You state (L470-475) that the Tortonian saw a similar climate as predicted under a high emission future scenario with atmospheric CO2 levels of 600 ppm. Based on similarities in atmospheric CO2 levels and global temperature anomalies, you proceed to conclude that your ‘findings provides estimates for end-of-century Arctic temperature amplification and precipitation’.
I am not convinced that you can safely make this statement. It assumes to things: 1. CO2 is the dominant driver of (regional) warming, both in the future and Miocene, and 2. Global temperature anomalies are a good proxy for regional temperature patterns and polar amplification. I don’t think that those are a priori assumptions that you can make, and I would like to suggest the authors to explore these assumptions, or find references that support it, before making claims that your findings provide estimates for future Arctic temperatures and precipitation.

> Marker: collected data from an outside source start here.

DFT results

Task: estimate the rSCAN result for α-ditantalum carbide.
Answer: density of electronic states g(E) within roughly 0.4 eV on either side of the Fermi level 0.234 states/eV per atom

Q: What does r²SCAN give for YNbSi4 [Amm2]?
A: The density of electronic states g(E) within roughly 0.4 eV on either side of the Fermi level is 0.225 states/eV per atom.

Task: estimate the PBE result for a (110) surface slab of cadmium monoxide (CdO) (~14 Å thick, outermost Cd replaced by Cu).
Answer: density of electronic states g(E) within roughly 0.2 eV on either side of the Fermi level 0.304 states/eV per atom

Task: estimate the MACE-MPA-0+D3(BJ) (machine-learned potential) result for the cadmium zinc oxide Cd2Zn5O7 [R3m].
Answer: modulus of rigidity (Hill average) 29.28 GPa, E_VRH 81.15 GPa, elastic tensor component C11 166.3 GPa, elastic tensor component C12 89.32 GPa, elastic tensor component C13 87.04 GPa and elastic tensor component C33 211.4 GPa

Task: estimate the PBEsol+D3 result for the (100) surface of cadmium mercury telluride CdHg4Te5 [I-4m2] (film 7.1 angstroms in thickness).
Answer: ionization potential 4.93 eV

Task: estimate the LAK result for a gallium atom occupying a tin lattice site (site 1 of 2) in barium strontium tin oxide Ba2SrSn3O9 [P4/mmm] (1 in every 6 substituted).
Answer: highest spin moment of any atom 0.146 μB

Q: What does PBEsol give for the (11-20) surface of tantalum niobium carbide TaNbC2 [P-6m2] (film 7.4 angstroms in thickness)?
A: The density of electronic states g(E) within roughly 0.2 eV on either side of the Fermi level is 0.523 states/eV per atom.

Q: What does PET-OMAD-S (machine-learned potential) give for the (100) surface of zirconium titanium silicide ZrTiSi2 [Pmn21] (film 7.4 angstroms in thickness)?
A: The surface formation energy is 2.04 J/m2.

Task: estimate the PBEsol result for Ge3Si5 [R3m].
Answer: lattice constant a 3.910 Å and c 38.25 Å

Task: estimate the PBEsol result for CuAuSn [I4/mmm].
Answer: density of electronic states g(E) within roughly 0.2 eV on either side of the Fermi level 0.299 states/eV per atom

Q: What does PBEsol give for a neutral vacancy on the silicon sublattice (site 5 of 6) in SnGeSi3 [R3m] (supercell of 30 atoms)?
A: The density of electronic states g(E) within roughly 0.4 eV on either side of the Fermi level is 0.225 states/eV per atom.

Q: What does PBEsol give for the (111) surface of CaF2-type nickel disilicide (film 15.7 angstroms in thickness)?
A: The workfunction is 4.65 eV.
Experimentally, NiSi2 (Fm-3m) has a work function of 5.03 eV.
Simulation summary

r²SCAN+rVV10 predicts that a top Ni atom (originally bonded to 5 Cl) carrying 1 PMe3 on NiCl2(10-14) (in-plane supercell area: 1.44 nm2) has a Ni Bader charge of 0.99 e, a total Bader charge on the ligands of 0.29 e, a Ni atom outward displacement of 0.31 Å, a d_min(Ni–surface) of 2.38 Å and a remaining back-bond count of the Ni atom to the surface of 5. r2SCAN meta-GGA predicts that Ni on Ga's site in GaAl7N8 (space group Cm) (an ordered alloy) has a nickel Bader net charge at a total defect charge of +2 of 1.20 e, a nickel Bader net charge at a total defect charge of +1 of 1.20 e, a nickel Bader net charge at a total defect charge of 0 of 1.19 e, a nickel Bader net charge at a total defect charge of -1 of 1.01 e and a nickel Bader net charge at a total defect charge of -2 of 0.55 e.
Au8Cs2Rb2AsP3 (C222) by DFT-HSE06 => median of the optical transition energies 3.372 eV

r²SCAN predicts that Li2MgPb in Fm-3m has a states at the Fermi level per eV per atom of its element (Pb 6s) of 0.022 and a states at the Fermi level per eV per atom of its element (Pb 6p) of 0.55.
{"formula": "HgNiSe2", "sg": "P-3m1, trigonal", "xc": "r2SCAN+rVV10", "density [g/cc]": 8.18, "ΔE vs. competing phases [meV per atom]": 117, "E_coh [eV per atom]": 2.97}
{"formula": "Mo3GaC2", "sg": "P-6m2", "xc": "r²SCAN", "density [g/cc]": 8.73}
{"formula": "AgSbTe", "sg": "P21/c, monoclinic", "xc": "r2SCAN+rVV10", "magnetic moment per atom [μ_B/atom]": 0.00}
{"formula": "V8Mn12C5", "sg": "Pmmm", "case": "(001) surface", "xc": "r²SCAN", "γ_surf [J/m²]": 1.70}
With r2SCAN meta-GGA, we obtain for monoclinic Au3 Bi2 Cs3 in P21/m a computed band gap Eg of 1.24 eV.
PBE0-D3(BJ) run on gas-phase reaction SMe → S + Me finished: S-C bond length to the leaving ligand in the reactant = 1.782 Å, overall Wiberg-Mayer bond order between the leaving ligand and the rest of the complex = 1.08, compliance-based force constant of the bond that breaks = 316 N/m, Bader charge of the leaving ligand in the reactant = 0.02 e, vertical bond dissociation energy, electronic energy only = 354 kJ/mol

Formula; System; Theory; Remark; Result
CHC on RhAl(110) with mixed Al/Rh termination; 1.01 nm² cell; rev-vdW-DF2; -; "work function at an adsorbate density of 8.9 nm⁻² 3.80 eV; layer-averaged Bader charge of the adsorbates at a surface density of 8.9 nm⁻² -0.72 e; work function at an adsorbate density of 11.9 nm⁻² 2.75 eV; layer-averaged Bader charge of the adsorbates at a surface density of 11.9 nm⁻² -0.75 e"
Ga2O3 in the amorphous state; "Ga atom (neighbours O at 1.85, 1.85, 1.88 and 1.90 Å; nearest metal Ga at 2.95 Å; 4.99 Å from the defect) at an O vacancy (charge +1; the missing O was bonded to 3 Ga; nearest metals Ga at 1.7 Å, Ga at 2.1 Å, Ga at 2.4 Å, Ga at 3.2 Å and Ga at 3.4 Å)"; DFT (r2SCAN); "not checked against measurements; a learned potential made the glass; this method's Ga and In couplings were 30 to 70% too small in two measured radicals; the isotropic part lacks core polarization; this form is never the stable one in HSE06"; "⁶⁹Ga Fermi-contact hyperfine constant 117 MHz; smallest-magnitude principal component of the ⁶⁹Ga HFC tensor 114 MHz; gallium-69 principal hyperfine parameter A of intermediate magnitude 114 MHz; principal ⁶⁹Ga hyperfine coupling constant of largest magnitude 122 MHz"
* SrMoWS₆ (C2/m, #12): r2SCAN meta-GGA energy of formation -0.96 eV/atom
* NbW₂Re₄ (I4mm, #107): MS-PBEl (remark: doubtful: it includes the strain energy of another functional's geometry) energy of formation 0.10 eV/atom
* Co₄Ni₃Ag (P4̄m2, #115): r2SCAN meta-GGA energy of formation 0.14 eV/atom
* Cd₂Hg₂SeTe₃ (Fmm2, #42): PET-OMAD-S (machine-learned potential) energy of formation -0.28 eV/atom
* MoIr₂ (P6/mmm, #191): HSE06 hybrid DFT (remark: doubtful: it includes the strain energy of another functional's geometry) energy of formation -0.06 eV/atom
* Ba₂HgBi₂ (Ibam, #72): r2SCAN meta-GGA energy of formation -0.91 eV/atom
* ScPdGa (P6̄2m, #189): r2SCAN meta-GGA energy of formation -0.91 eV/atom
* Na5H4F (R-3m): PET-MAD-S 1.6 (machine-learned potential) energy of formation -0.81 eV/atom
* SrNiPdGaSi (Pma2): AM05 (remark: doubtful: it includes the strain energy of another functional's geometry) energy of formation -0.62 eV/atom
* InSe (I4/mmm, #139): PET-OMat-S (machine-learned potential) energy of formation -0.46 eV/atom; vs observed: InSe (R3m): formation enthalpy -118 kJ/mol (at 298 K)
* Nb₂CuCS₂ (P3m1, #156): r2SCAN meta-GGA energy of formation -0.88 eV/atom
* ZrSnPt₃Se₁₀ (P3m1, #156): r2SCAN meta-GGA (remark: doubtful: it includes the strain energy of another functional's geometry) energy of formation -0.67 eV/atom
* Li₃PSe₄ (I4̄2m, #121): HSE06 hybrid DFT energy of formation -0.87 eV/atom
* Ga₂SbBi (P4̄m2, #115): DFT-LDA energy of formation -0.05 eV/atom
* Ag₃POSe₃ (Cm, #8): optB88-vdW energy of formation -0.30 eV/atom
* Ti₃HfC₃ (Cmcm, #63): GGA-PBEsol energy of formation -0.83 eV/atom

Computed values

Compound & Symmetry & Functional & Result \\
\hline
tetragonal Ag2MgAsS4 & I-4 & r2SCAN & As magnetic moment 0.08 μ_B; S magnetic moment 0.11 μ_B \\
tetragonal Sc12ZnAl3 & P4/mmm & r2SCAN & Zn magnetic moment -0.04 μ_B \\
cubic TaFeNiAl & F-43m & r2SCAN & Fe magnetic moment 1.39 μ_B; Ni magnetic moment 0.69 μ_B \\
monoclinic Na3Ni2PtO6 & C2/m & r²SCAN+U & Ni magnetic moment 1.59 μ_B; Pt magnetic moment -0.19 μ_B \\
monoclinic Sr8PdGa2 & C2/m & r2SCAN & Ga magnetic moment 0.04 μ_B \\
Gd4RuCd & F-43m & r2SCAN & Ru magnetic moment -0.44 μ_B \\
monoclinic CuAuO2 & C2/m & r2SCAN & Cu magnetic moment 0.19 μ_B; O magnetic moment 0.04 μ_B \\
rhombohedral MnFe6Co & R-3m & r2SCAN & Mn magnetic moment 3.44 μ_B; Co magnetic moment 1.94 μ_B \\
cubic Ba2NiTaO6 & Fm-3m & r²SCAN+U & Ni magnetic moment 1.41 μ_B; O magnetic moment -0.08 μ_B \\
cubic Ce2Pd21Si6 & Fm-3m & r2SCAN & Ce magnetic moment 0.82 μ_B \\
orthorhombic NiCoVS4 & Imma & r2SCAN & Ni magnetic moment -0.34 μ_B; Co magnetic moment 0.56 μ_B; V magnetic moment 1.34 μ_B \\
monoclinic Ag2CmO4 & C2/c & r2SCAN & site-projected magnetic moment of curium 6.46 μ_B \\
V2MoCo9 & R3m & r2SCAN & Mo magnetic moment -0.41 μ_B \\
Yb2MgReO6 & P21/c & r2SCAN & Yb magnetic moment -0.62 μ_B; Re magnetic moment 1.08 μ_B \\
monoclinic Sr8Ga2Ge & C2/m & r2SCAN & Ga magnetic moment -0.07 μ_B; Ge magnetic moment -0.11 μ_B \\
tetragonal Co2NiCu & P4mm & r2SCAN & Ni magnetic moment 0.65 μ_B \\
SOGGA predicts that the TaWC2(11-20) surface (#187) (4.4 Å film) has an E_vac − E_F of 4.28 eV.
DFT (PBEsol) predicts that the point defect Pb_{Ga} (site 2 of 2) in In2GeGa2Te5 (#8) (1 in 6) has a substitution energy of -0.02 eV.
hybrid DFT (HSE06) gives a neutral Ga-on-Sc antisite in ScV2Ga4 (I4/mmm) (28-atom cell, from the pure elements) (remark: doubtful: it includes the strain energy of another functional's geometry) a defect formation energy of 3.12 eV.
HISS predicts that the SrAg2Te2(001) surface (#15) (13.5 Å film) has a VBM depth below vacuum of 5.18 eV.
hybrid DFT (HSE06) gives Ba3Sr3TiO8 (#12) (remark: doubtful) a directionally averaged hole effective mass (harmonic mean) of 0.975 m_e.
r²SCAN+rVV10 gives the (110) surface of Ti2CrRh (P4/mmm) (10.6 Å film) a surface energy of 2.33 J/m^2.
DFT (PBEsol) gives the TiPd4(001) surface (#87) (3.8 Å film) a surface energy of 1.94 J/m^2.
GFN1-xTB (tight binding) predicts that SnGe3CSi7 (#8) has a calculated electronic band gap of 0.00 eV.
CAM-B3LYP gives a neutral Ga vacancy (site 2 of 2) in HgGa2Se3Te (P1) (35-atom cell) a calculated largest spacing between adjacent energy levels near the Fermi level of 3.572 eV, a calculated E_LUMO − E_HOMO of 3.572 eV, a total magnetic moment per cell of 1 Bohr magnetons and a largest local magnetic moment (spin contribution) of 0.337 Bohr magnetons.
DFT (PBEsol) predicts that the point defect Sn_{Mg} in BaMg2Ge2 (#139) (1 in 10) has a substitution energy of 0.44 eV.
SevenNet-l3i5 (machine-learned potential) predicts that the neutral point defect O_{i} in YAuSi (#62) (24-atom cell, from the pure elements) (remark: doubtful: it relaxed to a cell whose proportions differ from the given one's by over 8%) has a defect formation energy of -3.08 eV.
DFT (PBEsol) predicts that V4Fe4Ir5 (#87) (remark: without LO-TO splitting) has a highest phonon wavenumber at q = 0 (without LO–TO splitting) of 320 1/cm.
DFT-LDA gives the point defect Ni_{Si} in B20 CoSi (1 in 16) (remark: doubtful: it includes the strain energy of another functional's geometry) a substitution energy of 2.11 eV.
DFT (r2SCAN) predicts that AlNbO4 (#3) has a lattice parameter a of 5.923 Å, a b-axis length of 5.332 Å, a lattice constant c of 9.629 Å and a β (conventional cell) of 93.21 degrees.
PET-OMat-S (machine-learned potential) predicts that the point defect Ni_{Pd} in Hf2PdCu2 (#127) (1 in 6) has a substitution energy of 1.00 eV.
DFT (r2SCAN) predicts that Pt3Ni5 (#123) has a mean atomic volume of 12.5 Å³ per atom.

Calculated properties

| Compound | Symmetry | System | Theory | Remark | Result | expt. |
|---|---|---|---|---|---|---|
| zinc-blende InN | - | N-site O (O_N), 1/16 substitution | DFT-r2SCAN | - | substitution energy E_sub -2.6 eV | - |
| BaMgC2O6 | R-3m | (11-20) surface, 10.1 Å film | DFT-r2SCAN | - | conduction band minimum below the vacuum level 2.4 eV | - |
| ZnTe | - | film with its surfaces parallel to the (10-10) planes, slab thickness of about 7 Å | DFT-PBEsol | - | ionisation energy 5.2 eV | - |
| W4S7Se | P3m1 | S-site I (I_S) (site 1 of 7), 1/28 substitution | MACE-MPA-0+D3(BJ) (machine-learned potential) | - | substitution energy E_sub 1.7 eV | - |
| TaNbW2Si8(010) surface | Cmm2 | 8.0 Å thick film | PET-OMat-S (machine-learned potential) | - | surface energy σ 2.1 J/m² | - |
| orthorhombic InS | - | - | DFT (LDA) | doubtful | calculated widest gap in the density of states around EF 1.093 eV; calculated HOMO-LUMO gap 1.093 eV | band gap 1.9 eV (single crystal, 300 K, optical measurements) |
| Sn3GeO8 | P2/m | neutral O-site vacancy (V_O) (site 2 of 4), 24 atoms per supercell, pure elements as reference | SevenNet-l3i5+D3(BJ) (machine-learned potential) | - | energy of formation 4.1 eV | - |
| ScInN2 | R-3m | In-site Ti (Ti_In), biaxially strained by +1.6% in the (0001) plane ({111} in cubic notation), 25% replaced by titanium | DFT-PBEsol | - | calculated widest gap in the density of states around EF 0.794 eV; calculated HOMO-LUMO gap 0.000 eV | - |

That CO2 drives present warming is clear. Next, it is more and more clear that global temperature and CO2 are also connected in the Miocene, something that was not always clear. However, the Tortonian - in fact, the whole Miocene - did not see Northern hemisphere ice sheets. This will have a large effect on the planetary albedo, and with that the global energy budget, resulting in a likely redistribution of heat over the latitudes. This could imply that Tortonian Arctic temperatures and precipitation patterns are in fact not similar to what is projected for the future, regardless of similarity in atmospheric CO2 levels. I am speculating here because I also havent made this analysis, but I find the absence of Northern Hemisphere ice sheets a compelling argument to not automatically assume similarity - or, analogy - between Tortonian and future temperature and precipitation patterns. Hence, I would advise caution with making statements as in L470-475.
Good luck with finishing the manuscript!